About the Quiz Maker
Multiple choice and short answer questions usually live in two different documents, written two different ways. This generator takes one plain-text format — a prompt, then a list of choices marked with dashes, with an asterisk on the correct one — and builds a quiz that mixes both question types on the same sheet.
Leave the choices off a question entirely and it automatically becomes an open-response item with blank lines instead of bubbles, so a single document can carry a real mix of question styles.
How to use it in your classroom
- Type each question, leaving a blank line between questions.
- List multiple-choice options below the question, each starting with a dash.
- Mark the correct choice by starting that line with an asterisk right after the dash.
- Leave a question with no dash-prefixed lines for an open-response item with blank answer lines instead.
Tips from the classroom
- Mix question types deliberately — a few multiple-choice for quick recall, a couple of open-response for actual explanation — rather than defaulting to all one type.

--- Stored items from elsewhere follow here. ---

cubic VFeCoSn intermetallic (F-43m) by r2SCAN -> average net Bader charge per V atom 0.96 e, average net Bader charge per Fe atom -0.39 e, average net Bader charge per Co atom -0.52 e, average net Bader charge per Sn atom -0.04 e
C7H20ClO2PSi2 (P-1) by r2SCAN+rVV10 -> average electron effective mass 0.79 m₀
trigonal Y₂H₂Br₃Cl (P3m1) by r2SCAN+rVV10 shifted to the HSE06 gap -> direct optical absorption onset E_onset at 1 μm⁻¹ 4.82 eV, theoretical onset–gap separation (E_onset − E_gap) 0.08 eV, direct optical absorption onset E_onset at 10 μm⁻¹ 4.92 eV, optical absorption coefficient for vertical transitions at a wavelength of 589 nm 0.00 per μm, η_max of an ideal 0.5 μm thick solar cell (direct transitions only) 0.0 %
orthorhombic LaPtCuIn₅ intermetallic (Imm2) by r2SCAN -> elastic constant C11 120 GPa, elastic constant C12 56.8 GPa, elastic constant C13 46.4 GPa, elastic constant C22 140 GPa, elastic constant C23 64.5 GPa, elastic constant C33 122 GPa
trigonal sodium cadmium iridium chloride (NaCdIrCl₆) (P-31c) by r2SCAN+rVV10 -> first-neighbor distance r(Ir–Cl) 2.35 Å, first-neighbor distance r(Cd–Cl) 2.62 Å, first-neighbor distance r(Na–Cl) 2.79 Å
hexagonal titanium tantalum gallium carbide (TiTaGaC) (P6₃mc) by r2SCAN -> ω_p 3.71 eV, Fermi velocity v_F (rms) 5.17 ×10⁵ m/s, ρ_0 × λ 19.7 ×10⁻¹⁶ Ω m², lowest free-carrier plasma energy 3.63 eV, maximum plasma frequency 3.86 eV, ρ_0λ along the best axis 16.8 ×10⁻¹⁶ Ω m²
monoclinic Ti₂TeS₆ (C2/m) by r2SCAN+rVV10 -> first-neighbor distance r(Ti–S) 2.39 Å, first-neighbor distance r(Te–S) 2.60 Å
rhombohedral calcium bismuth rhodium oxide (CaBiRh₂O₆) (R3) by r2SCAN -> formation energy from the elements -1.48 eV per atom
tetragonal magnesium cobalt manganese oxide (Mg₁₄CoMnO₁₆) (P4/mmm) by HSE06 -> highest Mn on-site moment magnitude within atom-centered spheres 4.15 μB, highest Co on-site moment magnitude within atom-centered spheres 2.61 μB
orthorhombic V₃RuRh₄ intermetallic (Amm2) by r2SCAN -> mean atomic volume 13.5 Å³/atom
tetragonal LaTaAsO (P4/nmm) by r2SCAN -> formation energy from the elements -2.06 eV per atom
orthorhombic calcium rhodium arsenide (Ca₃RhAs₂) (Pnma) by r2SCAN -> partial DOS of Ca 3d states at E_F per eV and Ca atom 0.13, partial DOS of Rh 4d states at E_F per eV and Rh atom 0.76, partial DOS of As 4s states at E_F per eV and As atom 0.014, partial DOS of As 4p states at E_F per eV and As atom 0.30
monoclinic C₁₁H₇N₅ (Cc) by r2SCAN+rVV10 -> mean atomic volume 10.0 Å³/atom; vs measured: volume 10.52 Å³/atom (180 K, diffraction)
Ag5Al2F12 (C2/m) by r2SCAN -> separation of the two highest valence bands in the VBM spin channel 0.17 eV
trigonal La₂PdAu₃Sn₂ intermetallic (P3m1) by r2SCAN -> optical reflectivity R at 450 nm 43 %, optical reflectivity R at 550 nm 45 %, optical reflectivity R at 633 nm 46 %, optical reflectivity R at 650 nm 47 %
monoclinic bismuth copper ruthenium oxide (Bi₂CuRuO₆) (P2₁/c) by r2SCAN (remark: elastically unstable) -> elastic constant C11 210 GPa, elastic constant C12 75.2 GPa, elastic constant C13 83.6 GPa, elastic constant C22 135 GPa, elastic constant C23 105 GPa, elastic constant C33 234 GPa
rhombohedral potassium chromium oxide (KCrO₂) (R-3m) by r2SCAN+U -> net magnetization 0.00 μB/atom
hexagonal NbRuGa intermetallic (P-62m) by r2SCAN -> unscreened free-carrier plasma energy ħω_p 2.32 eV, lowest bare plasma energy over all polarisations 2.18 eV, lowest-energy plasmon 20.36 eV, percentage of solar radiation absorbed by an opaque slab 43 %, luminous transmittance T_lum for a 10 nm thin film 11 %, spectral width of the hyperbolic regime 0.00 eV
monoclinic Pu₂ONBr (C2/m) by r2SCAN -> formation energy from the elements -2.33 eV per atom
TlPO2F2 (Cmcm) by r2SCAN+rVV10 shifted to the HSE06 gap -> direct optical absorption onset E_onset at 1 μm⁻¹ 5.40 eV, theoretical onset–gap separation (E_onset − E_gap) 0.14 eV, direct optical absorption onset E_onset at 10 μm⁻¹ 5.72 eV, optical absorption coefficient for vertical transitions at a wavelength of 589 nm 0.00 per μm, η_max of an ideal 0.5 μm thick solar cell (direct transitions only) 0.0 %
tetragonal Ba₂Zn₇In intermetallic (P-4m2) by r2SCAN -> In quadrupolar coupling constant C_Q (absolute value) 134 MHz, highest In NQR frequency 22.3 MHz
monoclinic calcium lead tin sulfide (Ca₂PbSnS₄) (P2/m) by r2SCAN -> hull distance 59 meV per atom, cohesive energy of the solid 4.22 eV per atom, mass per unit volume 4.50 g/cc, SOC-corrected formation energy -1.423 eV per atom
rock-salt CrN by r2SCAN -> separation of the two highest valence bands in the VBM spin channel 0.00 eV
monoclinic calcium lanthanum manganese oxide (CaLaMn₂O₆) (P2₁/m) by r2SCAN+U -> La quadrupolar coupling constant C_Q (absolute value) 25.4 MHz, highest La NQR frequency 5.21 MHz
Cm4VO4Se4 (C2/m) by HSE06 -> theoretical band gap 1.84 eV
orthorhombic ordered KBr₀.₇₅Cl₀.₂₅ (Cmmm) by r2SCAN+rVV10 -> occupation n_3p per K atom 6.0, band center ε_3p − E_VBM of occupied K states -11.40 eV, occupation n_4p per Br atom 5.8, band center ε_4p − E_VBM of occupied Br states -0.51 eV, occupation n_3p per Cl atom 5.8, band center ε_3p − E_VBM of occupied Cl states -0.91 eV
Ba2Sr4Sb3O2 (I4/mmm) by r2SCAN+rVV10 -> partial DOS of Ba 5d states at E_F per eV and Ba atom 0.21, partial DOS of Sr 4d states at E_F per eV and Sr atom 0.14, partial DOS of Sb 5s states at E_F per eV and Sb atom 0.003, partial DOS of Sb 5p states at E_F per eV and Sb atom 1.33, partial DOS of O 2p states at E_F per eV and O atom 0.089
trigonal ordered Cs₁.₅Rb₁.₅Bi (P3m1) by HSE06 -> theoretical band gap 0.34 eV
monoclinic cesium bismuth copper telluride (CsBiCuTe₃) (P2₁/m) by r2SCAN+rVV10 -> first-neighbor distance r(Cu–Te) 2.55 Å, first-neighbor distance r(Bi–Te) 3.06 Å, first-neighbor distance r(Cs–Te) 3.82 Å
MgZrSb (P4/nmm) by r2SCAN -> avg. Bader vol. (Mg) 7.2 Å^3, avg. Bader vol. (Zr) 20.2 Å^3, avg. Bader vol. (Sb) 42.0 Å^3
C20H14 (P21) by r2SCAN+rVV10 -> occupation n_2p per C atom 3.1, band center ε_2p − E_VBM of occupied C states -5.52 eV, occupation n_1s per H atom 0.7, band center ε_1s − E_VBM of occupied H states -6.37 eV
rhombohedral Ta₂CTe₂ (R-3m) by r2SCAN+rVV10 -> density of states at the Fermi level 0.21 per eV per atom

- Keep one master copy without the answer key for students and a second copy with it on for your own grading.
- Reuse the same question bank across a quiz and a later review sheet by toggling the answer key rather than retyping anything.

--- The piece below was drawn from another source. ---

Calculated properties

At the DFT-PBEsol level, Ca2Ir4InGe3 (space group P-4m2) shows an average DOS within approximately ±0.2 eV of the Fermi level of 0.440 states/eV per atom, a modulus of rigidity (Hill average) of 40.68 GPa, a modulus of elasticity (Hill average) of 111.4 GPa, a C11 of 183.6 GPa, a C12 of 107.7 GPa and a C13 of 123.1 GPa. At the SevenNet-0 (machine-learned potential) level, MgIn2SiN4 (space group I-42m) shows a C44 of 95.19 GPa, a Poisson's ratio (Hill) of 0.294, a longitudinal sound speed in the polycrystalline material of 6.555 km/s, a S-wave velocity of the polycrystalline material of 3.540 km/s and a Debye temperature from elastic constants of 494.7 K. According to r2SCAN+rVV10, Pb3Cd2S5 (space group R3m) (in the unit cell of Pb3Zn2S5) has a mean nearest-neighbor separation of 2.578 Å and an average distance from the Cd site to its 4 nearest neighbors of 2.503 Å. At the MACE-MPA-0 (machine-learned potential) level, Ta2MoCo6Al3 (space group P4/mmm) shows a min. optical phonon freq. at Γ (imag. as negative) of 49.76 1/cm. At the DFT-PBEsol level, Pb3Zn2S2Te3 (space group Cm) shows an average volume per atom of 30 Å3/atom. According to MGGAC, VCoGe (space group Pnma) (remark: doubtful: the average over energy may be far from the value at the Fermi level itself, and can even change the other way) has an average DOS within approximately ±0.4 eV of the Fermi level of 0.733 states/eV per atom. According to PBEsol+DMFT, SrMnSb2 (space group P4/nmm) (biaxially strained by -0.75% in the (001) plane) has a largest long-lived d-shell local moment in the paramagnetic state of 4.681 Bohr magnetons and a largest instantaneous d-shell magnetic moment of 4.718 Bohr magnetons. At the DFT (LDA) level, MgCo2Pb (space group P4/mmm) shows a heat of formation of 0.2 eV/atom. At the DFT (r2SCAN) level, Hf3NbO8 (space group P-4m2) ((001) biaxial strain, ε_∥ = -2.25%, ε_⊥ = 0) (remark: doubtful: the average over energy may be far from the value at the Fermi level itself, and can even change the other way) shows an average DOS within approximately ±0.4 eV of the Fermi level of 0.311 states/eV per atom. According to DFT (r2SCAN), UPtSn (space group P-62m) (+1.5% uniaxial deformation along [1-100]) has an average DOS within approximately ±0.2 eV of the Fermi level of 0.741 states/eV per atom, a DOS spin polarization near E_F of 68.85 %, a highest spin moment of any atom of 2.592 Bohr magnetons and an applied uniaxial stress (σ > 0 for tension) of 1.683 GPa. At the DFT (r2SCAN) level, Ni2Cu3In5 (space group P3m1) (remark: doubtful: it includes the strain energy of another functional's geometry) shows a heat of formation of 0.2 eV/atom. At the r2SCAN+rVV10 level, C12Br8N4S2 (space group C2/m) shows a heat of formation of 0.3 eV/atom. According to hybrid DFT (HSE06), RbK4CuBi2 (space group R-3m) has a calculated energy gap of 0.8 eV. According to CHGNet 0.3.0+D3(BJ) (machine-learned potential), Ag2ZrWO6 (space group R3) has a min. optical phonon freq. at Γ (imag. as negative) of 42.23 1/cm. According to DFT (r2SCAN), Sr2Bi2O2Se3 (space group C2/m) has a calculated energy gap of 1.5 eV. At the LAK level, HfTi2PdNi3P4 (space group Pm) (remark: doubtful: it includes the strain energy of another functional's geometry) shows a heat of formation of -0.9 eV/atom. At the DFT-PBEsol level, Sc4CoCu2Ga (space group R-3m) (biaxially strained by -2.4% in the (10-10) plane) shows an average DOS within approximately ±0.2 eV of the Fermi level of 0.620 states/eV per atom, an energy difference ΔE with respect to the unstrained lattice of 10.56 meV atom⁻¹ and an average in-plane stress (σ_xx + σ_yy)/2 (tensile > 0) of -4.319 GPa. At the DFT-PBEsol level, Al4GeSb2Se (space group I-42m) shows a heat of formation of -0.2 eV/atom. At the TASK level, Ag2CaSiS4 (space group Pmn21) (+3% biaxial strain in the (001) plane) shows an E_onset (α = 10 μm⁻¹) of 4.257 eV, a R(589 nm) of 14.28 %, a RI at 589 nm of 2.215, a 589 nm extinction coefficient of 0.000, a RI at 193 nm of 2.228 and a 193 nm extinction coefficient of 1.085. According to AM05, Rb2SiH5F (space group I4mm) has a modulus of rigidity (Hill average) of 9.34 GPa, a modulus of elasticity (Hill average) of 23.67 GPa, a C11 of 33.81 GPa, a C12 of 10.42 GPa and a C13 of 9.77 GPa. At the MACE-MPA-0+D3(BJ) (machine-learned potential) level, Hg3GeO4 (space group P1) (remark: without LO-TO splitting) shows a highest-frequency Γ mode without LO–TO splitting of 722 1/cm. At the DFT (LDA) level, L12 Ni3Sn (space group Pm-3m) (-1.2% uniaxial strain along [001]) (remark: doubtful: the average over energy may be far from the value at the Fermi level itself, and can even change the other way) shows an average DOS within approximately ±0.2 eV of the Fermi level of 0.696 states/eV per atom. At the SCAN+rVV10 level, GeSb4Se7 (space group P-3m1) (remark: doubtful: the gap is so narrow that the bands may be crossed or inverted) shows a calculated energy gap of 0.1 eV. Experiment gives YGa (Cmcm) a formation enthalpy of -140 kJ/mol (powder, high-temperature direct synthesis calorimetry). At the DFT-PBEsol level, YGa (space group Cmcm) shows a heat of formation of -0.7 eV/atom.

- For exit tickets, three or four quick multiple-choice questions print cleanly on a single half-page.
Frequently asked questions
How do I mark the correct answer for a multiple-choice question?
Put an asterisk right after the dash on that choice's line, before the answer text. That's the only line the answer key will highlight.
What happens if a question has no choices listed?
It prints as an open-response question with two blank answer lines instead of multiple-choice options.
Can I mix multiple-choice and open-response questions in the same quiz?
Yes. The format is read question by question, so any mix works on the same sheet.